Water – Crumbling bricks behind fireplace

brickchimneywater-damage

I had the fireplace removed in my house but the back wall bricks are in bad condition. The surface is crumbly around the area behind the opening, but seem to be ok higher up. Although the quick job would be just to cover it, i want to ensure the structure is still strong it may make sense to replace these bricks as suggested by my plasterer. I’ve lost about 2cm of brick depth in some places. Behind the fireplace is the wall adjoining the next property, although I’m not sure about thicknesses. It’s a Victorian property.

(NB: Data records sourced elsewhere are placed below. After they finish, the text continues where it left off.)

Ba3PdN (Cmcm) was studied in DFT-PBEsol, where its heat of formation equals -0.4 eV/atom.
Within DFT-PBEsol, La₃GaH (#221) is found to have a magnetic moment of 0.0 μB/atom.
Within DFT-r2SCAN, LaRhAs (#109) is found to have a room-temperature resistivity of 84 μΩ-cm.
NaAgBi₂S₄ (#166) was studied in DFT-r2SCAN, where its heat of formation equals -0.6 eV/atom.
Cs₄ZnGe₃Cl₁₂ (#160) was studied in r2SCAN+rVV10, where its V/N equals 29 Å3/atom.
Within r2SCAN+rVV10, FeOCl-type titanium nitride iodide is found to have a V/N of 21 Å3/atom. Experimentally, it has a volume of 20.68 Å³/atom (diffraction).
Ba₄ZnSn₂WO₁₂ (#123) was studied in DFT-HSE06, where its calculated Eg (with SOC) equals 2.78 eV.
Within DFT-r2SCAN, L12 MgAg₃ is found to have a magnetic moment of 0.0 μB/atom.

Any insight or next step advice would be appreciated.enter image description hereenter image description here

Best Answer

To answer the comment about brick wall thickness in a Victorian era house, it will at least be an 8 or 9" wall thickness. The style of brickwork shows that, with the ends of brick showing (header courses). 4" thick walls with header courses did not occur that I am aware of until much later.

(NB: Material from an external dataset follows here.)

Computed values

At the r2SCAN level, a (11-20)-oriented surface of Mn<sub>6</sub>Si<sub>2</sub>B (P-62m) shows a surface energy of 1.94 J/m². At the r2SCAN level, LiMoO3 (R3c) shows a formation energy from the elements of -2.19 eV/atom. At the HSE06 level, Na<sub>4</sub>Mn<sub>2</sub>Sc<sub>3</sub>RhO<sub>10</sub> (P3m1) shows a calculated minimum direct energy gap of 2.60 eV, a crystallographic density D<sub>x</sub> of 4.25 g/cc and a ΔE vs. competing phases of 46 meV/atom. At the r²SCAN+rVV10 level, Ti<sub>3</sub>NbAs<sub>5</sub> (Cm) (remark: the magnetic order is undecided) shows a largest site-resolved magnetic moment of 0.22 μB, a μ_0M_s of 0.01 T, a modulus of the electron spin polarization P(E<sub>F</sub>) of 2 % and a lowest energy among non-FM spin configurations, referenced to FM of 2 meV per magnetic atom. According to HSE06, Pb<sub>2</sub>PoS (R-3m) (remark: without spin-orbit coupling) has a calculated band gap of 0.68 eV. At the r²SCAN+rVV10 level, (BF3)(PF3) (P212121) shows a calculated band gap of 6.49 eV. According to r2SCAN, TiRu<sub>2</sub>O<sub>6</sub> (C2/m) has a crystallographic density D<sub>x</sub> of 6.22 g/cc, a ΔE vs. competing phases of 105 meV/atom, a cohesive energy of the solid of 5.61 eV/atom and a total DOS at the Fermi energy of 0.17 per eV per atom. At the B3LYP level, Ca<sub>3</sub>TbAlTi<sub>3</sub>O<sub>12</sub> (Ia-3) shows a formation energy from the elements of -3.48 eV/atom.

It also appears that the firebrick that lined the firebox, may have been a later addition, since firebrick may have been a later development. This I am not sure of, but a search online could confirm the timeline of masonry material and availability. The main reason I bring this up it the charring of the brick, even low on the brick where the heat and smoke is normally not so heavy since it all rises with the air currents going up the chimney. I know it still gets really hot there but not like the rest of the back wall where the brick degradation is really bad. And since the box was getting in bad shape, and firebrick became available, it was rebuilt, covering the old brick. Otherwise the old brick would have survived much better.

So with all that said the remedy for me would be to make sure all the remaining brick are intact, no more crumbling, can be loose, but not crumbling for those can be reset with the proper mortar either type "N" or type "K" which will be compatible with the softer old brick. After everything is made "tight", parge (skim with a heavy layer of mortar) over everything to finish off the surface to seal it all up. This may take more that one application to do, filling the deepest spots first, then coming back the next day and leveling everything up. Does not have to be pretty, although it can be made to look pretty good with lots of practice, but it really just needs to be there to do its job.